Rabbi Haim Druckman.

Rabbi Haim Druckman.
Photo: Courtesy

"On questions that deal with the future of the entire Jewish people, the great halachic sages of the generation must be consulted," Rabbi Avraham Sherman said. "I call on religious Zionist rabbis to meet with the great rabbis of our day to reach an agreement on the issue of conversions."

Sherman said the major Torah sages of this generation were Rabbi Yosef Shalom Elyashiv of Jerusalem and Rabbi Shmuel Halevi Vosner of Bnei Brak, and that religious Zionist rabbis were obliged to abide by their opinions.

Sherman said that even highly respected Sephardi rabbis such as former chief rabbis Ovadia Yosef and Mordechai Eliahu should defer to Elyashiv's halachic decisions regarding conversions.

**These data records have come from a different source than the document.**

Benchmark for W2B (I4/mcm)

### Density
| source | value | notes |
|---|---|---|
| LDA | 17.63 g/cm³ | calculated |
| r2SCAN+rVV10 | 17.19 g/cm³ | calculated |
| GGA-PBE | 16.86 g/cm³ | calculated |
| GGA-PBEsol | 17.27 g/cm³ | calculated |
| r²SCAN | 17.09 g/cm³ | calculated |
| experiment | 17.09 g/cm³ | tetragonal, theoretical (X-ray) density |
| experiment | 17.13 g/cm³ | X-ray density |

### Band gap
| source | value | notes |
|---|---|---|
| GGA-PBE | 0.00 eV | calculated |
| rMGGAC | 0.00 eV | calculated |
| GGA-PBEsol | 0.00 eV | calculated |
| LDA | 0.00 eV | calculated |
| r2SCAN+rVV10 | 0.00 eV | calculated |
| SCAN+rVV10 | 0.00 eV | calculated |
| TM | 0.00 eV | calculated |
| AM05 | 0.00 eV | calculated |
| HISS+SOC | 0.00 eV | calculated |
| HSE | 0.00 eV | calculated |
| PW91 | 0.00 eV | calculated |
| r2SCAN-L | 0.00 eV | calculated |
| revTPSS | 0.00 eV | calculated |
| r²SCAN | 0.00 eV | calculated |
| experiment | 0 eV | a metal, no gap |

### Formation energy
| source | value | notes |
|---|---|---|
| GGA-PBEsol | -0.302 eV/atom | calculated |
| LDA | -0.302 eV/atom | calculated |
| GGA-PBE | -0.264 eV/atom | calculated |
| TM | -0.317 eV/atom | calculated |
| HSE | -0.269 eV/atom | calculated |
| r2SCAN+SOC | -0.26 eV/atom | calculated |
| r²SCAN | -0.266 eV/atom | calculated |
| SevenNet-l3i5 (machine-learned potential) | -0.3 eV/atom | calculated |
| RPA@r2SCAN | -0.269 eV/atom | calculated |
| SevenNet-0 (machine-learned potential) | -0.395 eV/atom | calculated |
| r2SCAN+rVV10 | -0.275 eV/atom | calculated |
| optB88-vdW | -0.231 eV/atom | calculated |
| PET-OMat-S (machine-learned potential) | -0.248 eV/atom | calculated |
| PET-OMAD-S (machine-learned potential) | -0.3 eV/atom | calculated |
| experiment | -66.9 kJ/mol, or -0.231 eV/atom | formation enthalpy, tetragonal, 298 K |
| experiment | -65.3 kJ/mol, or -0.226 eV/atom | formation enthalpy, tetragonal C16 CuAl2-type, 298 K |
| experiment | -87 kJ/mol, or -0.301 eV/atom | formation enthalpy, single crystal |

### Lattice constant a
| source | value | notes |
|---|---|---|
| GGA-PBEsol | 5.538 Å | calculated |
| r²SCAN | 5.562 Å | calculated |
| GGA-PBE | 5.581 Å | calculated |
| LDA | 5.497 Å | calculated |
| experiment | 5.568 Å | C16 |
| experiment | 5.564 Å | tetragonal |
| experiment | 5.567 Å | CuAl2 type, X-ray powder diffraction |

C5H10N2O2 (P21/c): theory against experiment

Volume. Calculations give 8.52 Å³/atom with r²SCAN+rVV10. Measurements give 9.00 Å³/atom (296 K, diffraction).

EuSe (Fm-3m): theory against experiment

Lattice constant a: lab: 6.197 Å (NaCl type); 6.191 Å; 6.195 Å; 6.194 Å (cubic, 298.15 K) | calculated: DFT (PBEsol) 5.961 Å
Volume: lab: 29.66 Å³/atom (diffraction) | calculated: DFT (PBEsol) 26.48 Å³/atom; MACE-MPA-0 (machine-learned potential) 28.69 Å³/atom
Formation energy: lab: -450.4 kJ/mol, or -2.334 eV/atom (formation enthalpy, 298.15 K, derived from mean atomisation enthalpy, Knudsen effusion mass spectrometry); -450.4 kJ/mol, or -2.334 eV/atom (formation enthalpy, 298 K); -392.4 kJ/mol, or -2.033 eV/atom (formation enthalpy, rock-salt, 298 K) | calculated: DFT (PBEsol) -2.089 eV/atom; MACE-MPA-0 (machine-learned potential) -2.068 eV/atom
Density: lab: 6.45 g/cm³ (halite) | calculated: DFT (PBEsol) 7.241 g/cm³
Band gap: lab: 1.8 eV (NaCl structure, 4f7 to 4f6(5d6s) gap); 1.78 eV (optical gap, absorption edge) | calculated: DFT-LDA 0.00 eV; r2SCAN meta-GGA 0.00 eV; DFT (PBEsol) 0.00 eV; DFT (PBE) 0.00 eV; PW91 0.00 eV
Net moment: lab: 3.38 μB (saturation moment per atom) | calculated: DFT (PBEsol) 3.47 μB/atom; DFT-LDA 3.462 μB/atom; PW91 3.479 μB/atom; DFT (PBE) 3.5 μB/atom; r2SCAN meta-GGA 3.497 μB/atom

How well do first-principles methods describe NdTaO4 (I41/a)?

Volume
- calculated, DFT (r2SCAN): 13.51 Å³/atom
- experiment: 13.81 Å³/atom (diffraction)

CeIr2B2 (Fddd): calculated and measured properties

Volume. Calculations give 15.07 Å³/atom with GGA-PBE and 15.06 Å³/atom with r²SCAN. Measurements give 15.02 Å³/atom (diffraction).

Band gap. Calculations give 0.00 eV with GGA-PBE and 0.00 eV with r²SCAN. Measurements give 0 eV (a metal, no gap).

Volume, by material and method

K2NiAs2 (Cmcm). Experiment gives 26.32 Å³/atom (diffraction). Calculations give 26.35 Å³/atom with DFT-r2SCAN, 25.74 Å³/atom with DFT-PBEsol, 26.77 Å³/atom with PBE0, 27.3 Å³/atom with DFT-PBE and 25.66 Å³/atom with r²SCAN+rVV10.

MgSiO3 (Pbca). Measurements give 10.40 Å³/atom (diffraction), 10.41 Å³/atom (diffraction), 10.42 Å³/atom (diffraction) and 10.41 Å³/atom (diffraction). Calculations give 10.39 Å³/atom with DFT-r2SCAN, 10.84 Å³/atom with PET-OMat-S (machine-learned potential), 10.46 Å³/atom with DFT-PBEsol and 10.77 Å³/atom with rigid-ion Morse (force field).

Ca2BN2F (Pnma). In the lab it is 13.91 Å³/atom (diffraction). Calculations give 13.72 Å³/atom with r²SCAN+D4, 13.61 Å³/atom with DFT-PBEsol, 13.95 Å³/atom with DFT-HSE06, 13.84 Å³/atom with DFT-r2SCAN and 13.88 Å³/atom with PET-MAD-S 1.6 (machine-learned potential).

ZrCo6Ge6 (P6/mmm). Measurements give 13.32 Å³/atom (diffraction). Calculations give 12.76 Å³/atom with DFT-PBEsol, 12.89 Å³/atom with WC, 13.29 Å³/atom with DFT-PBE, 12.42 Å³/atom with DFT (LDA) and 12.9 Å³/atom with DFT-r2SCAN.

La5NiRe3O16 (P-1). Experiment gives 12.87 Å³/atom (diffraction). Calculations give 13.14 Å³/atom with PBE+U and 12.87 Å³/atom with r²SCAN+U.

C4H16ClI5N8S4 (P21/c). Measurements give 16.13 Å³/atom (130 K, diffraction). Calculations give 15.95 Å³/atom with r²SCAN+rVV10.

Ba2BS6 (P21/c). In the lab it is 25.32 Å³/atom (296 K, diffraction). Calculations give 25.11 Å³/atom with r²SCAN+rVV10.

Nb3Ir (Pm-3n). Measurements give 16.92 Å³/atom (diffraction). Calculations give 16.67 Å³/atom with DFT-PBEsol, 16.86 Å³/atom with DFT-HSE06, 16.9 Å³/atom with PBE0, 16.4 Å³/atom with DFT (LDA) and 17.21 Å³/atom with DFT-PBE.

CuH2C10O4F12 (P-1). Measurements give 12.02 Å³/atom (100 K, diffraction). Calculations give 11.7 Å³/atom with r²SCAN+D3(BJ)-ATM, 11.63 Å³/atom with optPBE-vdW and 11.15 Å³/atom with r²SCAN+rVV10.

Cs2H2SiP4O14 (P-1). In the lab it is 14.38 Å³/atom (diffraction). Calculations give 14.6 Å³/atom with DFT-r2SCAN.

AgHgSI (Pmma). Experiment gives 29.06 Å³/atom (diffraction). Calculations give 30.49 Å³/atom with DFT-HSE06, 28.87 Å³/atom with AM05, 28.69 Å³/atom with r²SCAN+rVV10, 30.78 Å³/atom with DFT-PBE and 29.87 Å³/atom with DFT-r2SCAN.

Th3Ge2 (P4/mbm). Measurements give 26.51 Å³/atom (diffraction). Calculations give 26.82 Å³/atom with SevenNet-l3i5 (machine-learned potential), 26.28 Å³/atom with r²SCAN+rVV10, 26.6 Å³/atom with DFT-PBE, 25.54 Å³/atom with DFT-PBEsol and 26.62 Å³/atom with DFT-r2SCAN.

Sherman made the comments a day after a group of religious Zionists verbally attack him while he was giving a lecture. Sherman was invited to speak on conversions at the 70th anniversary ceremonies of the Mossad Harav Kook publishing house in Jerusalem on Tuesday night.

But Sherman was greeted with shouts, catcalls and inflammatory language by supporters of Rabbi Haim Druckman, outgoing head of the National Conversion Authority.

The Druckman supporters were forcibly removed from the lecture hall. They said their disruption of Sherman's lecture was a form of protest against Sherman's "dishonorable treatment" of Druckman, an educator and rabbinic leader in his 70s.

Sherman made headlines in recent months after issuing a lengthy, disparaging halachic opinion on the status of a conversions performed by the state-run National Conversion Authority headed by Druckman.

In the 50-page opinion Sherman sharply attacked Druckman and raised serious doubts regarding the validity of conversions performed by Druckman and other rabbis in the Conversion Authority, all of whom are religious Zionists.

Sherman's diatribe against Druckman was viewed by many religious Zionists as an attack on their belief system.

These religious Zionists see mass conversion of tens of thousands of non-Jewish immigrants from the former Soviet Union as important in fostering national and cultural unity.

In contrast, haredi rabbis assign less importance to the Zionist value of fostering national unity.

In his lecture at Mosad Harav Kook Sherman pointed out that there were two opposing views in Jewish thought to converting non-Jews to Judaism. One approach sees conversion as a very positive act that should be encouraged because it brings people closer to the true monotheistic faith.

Sherman said the Talmud expresses a contradictory opinion that views converts as a plague because they introduce foreign influences into the Jewish people.

Sherman said that in the past 100 years with the rise of intermarriage and assimilation the second opinion had taken precedence among all the great rabbinical sages.

"In the modern era the great rabbis see converts as a potential danger to the spiritual purity of the Jewish people," he said.

Sherman said that he and other rabbis were concerned about the way conversions were performed in the Conversion Authority.

"Too often in the rabbinical courts we come across supposed converts who never had the intention of observing an Orthodox way of life. This should concern all Jews, haredi and religious Zionist alike. We must unite and make sure that no considerations foreign to Halacha taint the conversion process."